On Friday, October 7th, 2011 Poe and film fans are invited at noon, promptly, on a first come, first admitted basis. Meet one of the stars and the director of The Raven and participate in a Question and Answer session about the up-coming film. A wreath-laying presentation at Poe’s grave will take place at 2:30pm.

Westminster Hall, where Edgar Allan Poe is buried, is located at 519 West Fayette Street, Baltimore, MD 21201. This event is free and open to the public. Limited space available, so arrive promptly at noon. First come, first admittance. 


About The Raven: In this gritty thriller, Edgar Allan Poe (John Cusack, Being John Malkovich) joins forces with a young Baltimore detective (Luke Evans, Immortals) to hunt down a mad serial killer who’s using Poe’s own works as the basis in a string of brutal murders. Directed by James McTeigue (V for Vendetta), the film also stars Alice Eve (Sex and the City 2), Brendan Gleeson (In Bruges) and Oliver Jackson-Cohen (Faster). The Raven opens nationwide on March 9, 2012.

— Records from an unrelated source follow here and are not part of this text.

DFT results

Calculations on monoclinic ZnCd2MgS4 in Cm with r2SCAN yield a formation energy of -1.0 eV per atom.
Calculations on monoclinic ordered Sc0.5Al0.5N in Cm with LDA yield a formation energy of -1.8 eV per atom.
As measured, AlN (P63mc) has a formation enthalpy of -318 kJ/mol (298.15 K). Calculations on wurtzite AlN in P6_3mc with PET-MAD-S 1.6+D3(BJ) (machine-learned potential) yield a formation energy of -1.7 eV per atom.
With TPSS, we obtain for orthorhombic SnGe2WO8 in Cmm2 (remark: doubtful: it includes the strain energy of another functional's geometry) a formation energy of -1.7 eV per atom.
With BLYP, we obtain for trigonal Al2In4N3As3 in P3m1 (remark: doubtful: it includes the strain energy of another functional's geometry) a formation energy of -0.1 eV per atom.
Calculations on orthorhombic Sn6Ni3Co3Mg in Cmm2 with PET-OMat-S (machine-learned potential) yield a formation energy of -0.1 eV per atom.
With r2SCAN, we obtain for orthorhombic Ge7C in Pmn2_1 a formation energy of 0.3 eV per atom.
With PBE, we obtain for FeLi3 in Pm-3m a formation energy of 0.4 eV per atom.
With PBE+D3(BJ), we obtain for monoclinic TiSSe in C2/m a formation energy of -1.3 eV per atom.
With PBE+U, we obtain for SrCaCr4O8 in Immm a formation energy of -2.5 eV per atom.
Calculations on Fe3IrPt3Ni5 in Pmmm with r2SCAN (remark: doubtful: it includes the strain energy of another functional's geometry) yield a formation energy of -0.1 eV per atom.
With PET-OMat-S (machine-learned potential), we obtain for rhombohedral Sn2Pd2TaSc in R3m a formation energy of -0.5 eV per atom.
Calculations on In5P3AsSb in R3m with PET-OMAD-S (machine-learned potential) yield a formation energy of -0.1 eV per atom.
With PBEsol, we obtain for monoclinic VTi3B4 in Pm (remark: doubtful: it includes the strain energy of another functional's geometry) a formation energy of -0.9 eV per atom.
With rev-vdW-DF2, we obtain for monoclinic TaWRe2Te8 in Pm (remark: doubtful: it includes the strain energy of another functional's geometry) a formation energy of -0.1 eV per atom.
With PBE, we obtain for hexagonal Ag6CTe in P-6m2 a formation energy of 0.7 eV per atom.
With PBE+D4, we obtain for monoclinic Bi2LiRbO4 in C2 (remark: doubtful: it relaxed to a cell whose proportions differ from the given one's by over 8%) a formation energy of -1.3 eV per atom.
With r2SCAN, we obtain for tetragonal Hf2LaKSe6 in P4/mmm (remark: doubtful: it includes the strain energy of another functional's geometry) a formation energy of -1.6 eV per atom.
With PBE, we obtain for orthorhombic Sn8CdAu in C222 (remark: doubtful: it includes the strain energy of another functional's geometry) a formation energy of 0.0 eV per atom.
Calculations on orthorhombic Hf2CaSrO6 in Imm2 with SevenNet-l3i5+D3(BJ) (machine-learned potential) yield a formation energy of -3.5 eV per atom.
Calculations on tetragonal SnNbSr2O6 in P4/mmm with PBE yield a formation energy of -2.4 eV per atom.
Calculations on NaRh3Mn2O8 in R3m with PBE+U yield a formation energy of -1.6 eV per atom.
Calculations on orthorhombic TaTiHf2Si4 in Pmm2 with PBEsol yield a formation energy of -0.5 eV per atom.
Calculations on MoPF in P-6m2 with vdW-DF yield a formation energy of -0.7 eV per atom.
With PBE, we obtain for Pb2CGe in Cm a formation energy of 0.9 eV per atom.
With PBEsol, we obtain for monoclinic Ni3Fe3Se4 in Cm a formation energy of -0.1 eV per atom.
Calculations on spinel Cr2CdO4 in Fd-3m with PBEsol yield a formation energy of -1.7 eV per atom.
Calculations on hexagonal AlBN2 in P-6m2 with PET-MAD-S 1.6+D3(BJ) (machine-learned potential) yield a formation energy of -0.6 eV per atom.
Calculations on hexagonal RuPdSi in P-62m with PET-OMat-S (machine-learned potential) yield a formation energy of -0.4 eV per atom.
Calculations on Ge2Ga2O5 in P-3m1 with LDA yield a formation energy of -1.4 eV per atom.
With PBE, we obtain for Pb3HfZr2O9 in Cmmm (remark: doubtful: it includes the strain energy of another functional's geometry) a formation energy of -2.5 eV per atom.
Calculations on orthorhombic In2Al2PAs2Sb in Pmm2 with rSCAN (remark: doubtful: it includes the strain energy of another functional's geometry) yield a formation energy of -0.4 eV per atom.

About Edgar Allan Poe: Edgar Allan Poe (19 January 1809 - 7 October, 1849) was an American author, poet, editor and critic. Best known for his Gothic and horror stories and poems, Poe championed the short story as a literary form, contributed to the growing science fiction genre emerging in his day, and is the inventor of the modern "detective story" as we now know it. Poe lived a brief life of continued financial hardship sparked by flares of creative and critical success. Born in Boston to David and Elizabeth Poe, working actors, his father's disappearance and mother's premature death forced him into a pseudo-adoption by John Allan of Virginia, where he grew to consider himself a "Southern Gentleman" for the remainder of his life. As a student at West Point, poetry captured his fervent imagination, and he became a writer, winning his first monetary prize for his writing in Baltimore, Maryland. Shuttling between Richmond, Philadelphia and New York through-out his turbulent life, jumping between newspaper and magazine editorial jobs while gaining notoriety for his Gothic short stories, Baltimore became more of a home for him than other cities. His paternal grandfather and brother lived in Baltimore, and it was in Baltimore that he lived for many years with his Aunt, Maria Clemm, whom he considered more than anything else to be his "mother", and his child-bride, Virginia. It is in Baltimore that he died under mysterious circumstances in the autumn of 1849, and it is in Baltimore where he is buried, along-side Clemm and Virginia Poe.